Joe T. MASON, Appellant, v. STATE of Florida, Appellee.

No. 1D02-0523.

Decided: August 29, 2003

Nancy A. Daniels, Public Defender;  Nancy L. Showalter, Assistant Public Defender, Tallahassee, for Appellant. Charlie Crist, Attorney General;  Trisha E. Meggs, Assistant Attorney General, Tallahassee, for Appellee.

Joe T. Mason brings this direct appeal from conviction and sentence for violating section 790.23(1)(d), Florida Statutes (Supp.1998), which outlaws possession of a firearm by a person who has been found “guilty of an offense that is a felony in another state․” We reverse.

The state introduced two documents to prove that appellant was a convicted felon when he possessed a firearm:  Judgment and Sentence on Plea of Not Guilty (Judgment) dated February 21, 1985, and the antecedent Indictment, both filed in Carlisle County, Kentucky, and both styled “Commonwealth of Kentucky v. Joe Mason.”   Neither document contained fingerprints, a middle initial, or any other means of identifying appellant as the Kentucky convict.

After the state rested, the defense moved for judgment of acquittal on grounds that “the state has failed to prove to the jury the fact that Mr. Mason is a convicted felon.   There's no ․ identifiers linking the prior conviction to Mr. Mason.”   The trial court denied the motion, and we now review that ruling.   At issue is the sufficiency of the evidence, not its legal weight.   See generally State v. Brockman, 827 So.2d 299 (Fla. 1st DCA 2002).  “[A]n order on a motion for a judgment of acquittal is reviewed by the de novo standard.”   Jones v. State, 790 So.2d 1194, 1196 (Fla. 1st DCA 2001).

The trial court's denial of the motion for judgment of acquittal was error.   See Stovall v. State, 727 So.2d 1009, 1009-10 (Fla. 5th DCA 1999) (reversing conviction for possession of firearm by a convicted felon because a certified copy of a prior felony conviction with defendant's name on it did not establish the defendant's identity as the perpetrator);  Monson v. State, 627 So.2d 1301, 1302 (Fla. 1st DCA 1993) (“[T]he trial court erred by denying appellant's motion for judgment of acquittal on the charge of possession of a firearm by a convicted felon, because the state failed to prove ․ that the person named in the certified armed robbery judgment was appellant.”);  Napoli v. State, 596 So.2d 782, 786 (Fla. 1st DCA 1992) (“We ․ emphasize that the state must present evidence of more than mere identity between the name on the prior judgment and the name of the defendant for the prior judgment to be admissible.”);  Sinkfield v. State, 592 So.2d 322, 323 (Fla. 1st DCA 1992) (“[M]ere identity between the name appearing on the prior judgment and the name of the defendant on trial does not satisfy the state's obligation to present affirmative evidence that they are the same person․ Sinkfield's conviction for possession of a firearm by a convicted felon must be reversed, and Sinkfield discharged.”);  Killingsworth v. State, 584 So.2d 647, 648 (Fla. 1st DCA 1991) (holding trial court erred in denying motion for judgment of acquittal on possession of a firearm by a convicted felon charge, where the only evidence offered to prove defendant was a convicted felon was a certified copy of a judgment containing the defendant's name).

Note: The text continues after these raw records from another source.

Simulation summary

Ba1 H10 Rh2 Sr3 [Pmm2]; RPA@r²SCAN; energy of mixing from Sr2RhH5 and Ba2RhH5 in the I4mm structure: 10.25 meV/atom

Simulation summary

Calculations on LaYPt4Ge4 [P4mm] with r2SCAN yield a states at the Fermi level per eV per atom of its element (La 5d) of 0.69, a states at the Fermi level per eV per atom of its element (La 4f) of 0.10, a states at the Fermi level per eV per atom of its element (Y 4d) of 0.71, a states at the Fermi level per eV per atom of its element (Pt 5d) of 0.36, a states at the Fermi level per eV per atom of its element (Ge 4s) of 0.075 and a states at the Fermi level per eV per atom of its element (Ge 4p) of 0.36.
Calculations on CaV2Ga4 [I4/mmm] with r2SCAN yield a states at the Fermi level per eV per atom of its element (Ca 3d) of 0.13, a states at the Fermi level per eV per atom of its element (V 3d) of 0.32, a states at the Fermi level per eV per atom of its element (Ga 4s) of 0.018 and a states at the Fermi level per eV per atom of its element (Ga 4p) of 0.091.
Calculations on SrPt<sub>6</sub>B<sub>2</sub> [P6/mmm] with r2SCAN yield a states at the Fermi level per eV per atom of its element (Sr 4d) of 0.068, a states at the Fermi level per eV per atom of its element (Pt 5d) of 0.29 and a states at the Fermi level per eV per atom of its element (B 2p) of 0.13.
Calculations on Rh<sub>2</sub>Te [Pnma] with r2SCAN yield a states at the Fermi level per eV per atom of its element (Rh 4d) of 0.29, a states at the Fermi level per eV per atom of its element (Te 5s) of 0.021 and a states at the Fermi level per eV per atom of its element (Te 5p) of 0.15.
With r2SCAN, we obtain for LaFe<sub>2</sub>Al<sub>3</sub> [Cmcm] a states at the Fermi level per eV per atom of its element (La 5d) of 0.62, a states at the Fermi level per eV per atom of its element (La 4f) of 0.072, a states at the Fermi level per eV per atom of its element (Fe 3d) of 0.90 and a states at the Fermi level per eV per atom of its element (Al 3p) of 0.21.
Calculations on Sr<sub>16</sub>Cu<sub>8</sub>O<sub>16</sub>(BO<sub>3</sub>)(CO<sub>3</sub>)<sub>7</sub> [P1] with r2SCAN yield a states at the Fermi level per eV per atom of its element (Sr 4d) of 0.001, a states at the Fermi level per eV per atom of its element (Cu 3d) of 0.20, a states at the Fermi level per eV per atom of its element (B 2p) of 0.00, a states at the Fermi level per eV per atom of its element (C 2p) of 0.00 and a states at the Fermi level per eV per atom of its element (O 2p) of 0.057.
Calculations on LaCo2SbAs [P4/nmm] with r2SCAN yield a states at the Fermi level per eV per atom of its element (As 4p) of 0.17.
With r2SCAN, we obtain for La<sub>4</sub>Ru<sub>2</sub>Ag [Cc] a states at the Fermi level per eV per atom of its element (La 5d) of 0.64, a states at the Fermi level per eV per atom of its element (La 4f) of 0.058, a states at the Fermi level per eV per atom of its element (Ru 4d) of 0.26 and a states at the Fermi level per eV per atom of its element (Ag 4d) of 0.029.
Calculations on La5Sn2 [C2/c] with r2SCAN yield a states at the Fermi level per eV per atom of its element (La 5d) of 1.08, a states at the Fermi level per eV per atom of its element (La 4f) of 0.11, a states at the Fermi level per eV per atom of its element (Sn 5s) of 0.019 and a states at the Fermi level per eV per atom of its element (Sn 5p) of 0.25.
With r2SCAN, we obtain for Ba<sub>2</sub>PdGe<sub>3</sub> [Fmmm] a states at the Fermi level per eV per atom of its element (Ba 5d) of 0.49, a states at the Fermi level per eV per atom of its element (Pd 4d) of 0.35, a states at the Fermi level per eV per atom of its element (Ge 4s) of 0.016 and a states at the Fermi level per eV per atom of its element (Ge 4p) of 0.55.
With r2SCAN, we obtain for VSb<sub>2</sub> [C2/m] a states at the Fermi level per eV per atom of its element (V 3d) of 0.45, a states at the Fermi level per eV per atom of its element (Sb 5s) of 0.006 and a states at the Fermi level per eV per atom of its element (Sb 5p) of 0.057.
With r2SCAN, we obtain for RhPtSi [F-43m] a states at the Fermi level per eV per atom of its element (Rh 4d) of 0.42, a states at the Fermi level per eV per atom of its element (Pt 5d) of 0.20 and a states at the Fermi level per eV per atom of its element (Si 3p) of 0.17.
Calculations on HfTa5Mn6 [Cmmm] with r2SCAN yield a states at the Fermi level per eV per atom of its element (Hf 5d) of 0.13, a states at the Fermi level per eV per atom of its element (Ta 5d) of 0.13 and a states at the Fermi level per eV per atom of its element (Mn 3d) of 0.46.
With r2SCAN+rVV10, we obtain for Ag8BiTe6 [R-3] a states at the Fermi level per eV per atom of its element (Ag 4d) of 0.12, a states at the Fermi level per eV per atom of its element (Bi 6s) of 0.074, a states at the Fermi level per eV per atom of its element (Bi 6p) of 0.12, a states at the Fermi level per eV per atom of its element (Te 5s) of 0.009 and a states at the Fermi level per eV per atom of its element (Te 5p) of 0.89.
With r2SCAN, we obtain for YCoGa<sub>4</sub> [Cmcm] a states at the Fermi level per eV per atom of its element (Y 4d) of 0.33, a states at the Fermi level per eV per atom of its element (Co 3d) of 0.61, a states at the Fermi level per eV per atom of its element (Ga 4s) of 0.043 and a states at the Fermi level per eV per atom of its element (Ga 4p) of 0.18.
Calculations on LiRh<sub>2</sub>Be<sub>2</sub> [P4/mbm] with r2SCAN yield a states at the Fermi level per eV per atom of its element (Rh 4d) of 0.48.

The state argued here and below that “the Kentucky judgment contained appellant's name, date of birth, and social security number.”   This misstates the record.   Neither the Judgment nor the Indictment contains appellant's middle initial, date of birth or social security number.   What does contain appellant's middle initial, date of birth and social security number is the clerk's Certification of Records, certifying that the Kentucky Judgment and Indictment are true and correct copies of the originals.   A Certification of Records dated December 10, 2001, was available at the time of trial.

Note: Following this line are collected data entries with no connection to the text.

Computed values

1. magnesium acetylide (MgC2) in P42/mnm, no. 136, (100)-oriented surface, d_slab = 7.8 Å: HSE06 mean distance to the nearest neighbour 1.550 Å, distance between the film's outermost nuclei 6.755 Å, shortest distance between two atoms 1.243 Å
2. Au2RhZn3 (110) in P4/mmm, no. 123, d_slab = 6.4 Å: PET-OMat-S (machine-learned potential) surface energy 0.99 J/m²
3. MnP-type PdSi in Pnma: r2SCAN density of states within about 0.4 eV of the Fermi level 0.264 states/eV per atom
4. cubic perovskite strontium ferrate(IV) in Pm-3m, no. 221, iron-site antimony, 1/7 substitution: r²SCAN+rVV10 density of states within about 0.4 eV of the Fermi level 0.143 states/eV per atom, spin polarisation near the Fermi level 16.59 %, net spin moment of the cell 24.94 μB, largest spin moment on one atom 3.457 μB
5. SiTaV (100) in P4/nmm, no. 129, d_slab = 12.3 Å: r2SCAN work function 4.38 eV
6. CoCu3Ti4 in I4mm, no. 107: EAM (force field) bulk modulus 112 GPa
7. ordered HgS0.5Se0.5 (110) in I-42d, no. 122, d_slab = 8.5 Å: HISS ionization energy 6.22 eV
8. Cl6CrCs2Pb in I4/m, no. 87, lead-site gold, 1/4 substitution: MACE-MPA-0 (machine-learned potential) substitution energy 1.78 eV
9. Ag2Ca2Ge2La, thin (11-20)-oriented layer, film thickness ~11 Å, plane indexed on the ordered lattice: HSEsol calculated band gap 0.00 eV
10. MgN8Sc6Sn in P-42m, no. 111, neutral nitrogen vacancy (next to 1 Mg and 3 Sc), 32-atom cell, μ_i = μ_i(pure element): r²SCAN+rVV10 (remark: doubtful: it includes the strain energy of another functional's geometry) formation energy 4.33 eV
11. Ba3Pt3Sr in R-3, no. 148: rev-vdW-DF2 density of states within about 0.4 eV of the Fermi level 0.495 states/eV per atom
12. Pb4S7Sn3 in R3m, no. 160: PBEsol elastic constant C33 86.61 GPa, elastic constant C44 52.03 GPa, Poisson's ratio (Hill average) 0.265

Formula  Symmetry  Case  Functional  Result
ordered Hf0.5Ti0.5O2  P-421m, no. 113  at the lattice parameters of HfSnO4  r2SCANh  calculated smallest direct gap 3.537 eV
ordered GaP0.5As0.5  Pm, no. 6  -  DFT (LDA)  average volume per atom 20.8 Å3/atom
Ag2 Cu1 Sn1  P3m1, no. 156  at p = 7.5 GPa  DFT (LDA)  average volume per atom 16.1 Å3/atom
Hg2PCl  P3m1  -  optB88-vdW  mean density of states in a window of roughly ±0.2 eV centred on E_F 0.170 states/eV per atom; Fermi-surface average of v_F 3.619 10⁵ m/s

The extraneous information in the Certification of Records was not, however, offered-and would not have been admissible-as substantive evidence.   See Charles W. Ehrhardt, Florida Evidence § 902.5, at 929 (2003 ed.)  (“If the officer's certification contains matter extraneous to the authentication of a document, it is hearsay and is inadmissible unless an exception applies.”);   U.S. v. Stone, 604 F.2d 922, 925 (5th Cir.1979) (“When an ex parte affidavit presents evidence beyond the simple authentication requirements ․ the extraneous portions of the affidavit constitute inadmissible hearsay․”);  U.S. v. Stout, 667 F.2d 1347, 1352-53 (11th Cir.1982) (reversing convictions because, apart from the inadmissible portions of two National Firearms Registration and Transfer Record certifications, the evidence was insufficient).   The trial court explicitly found, regarding the Certification of Records attached to State's Exhibit No. 8, that “the only thing that it adds is certification of court records.”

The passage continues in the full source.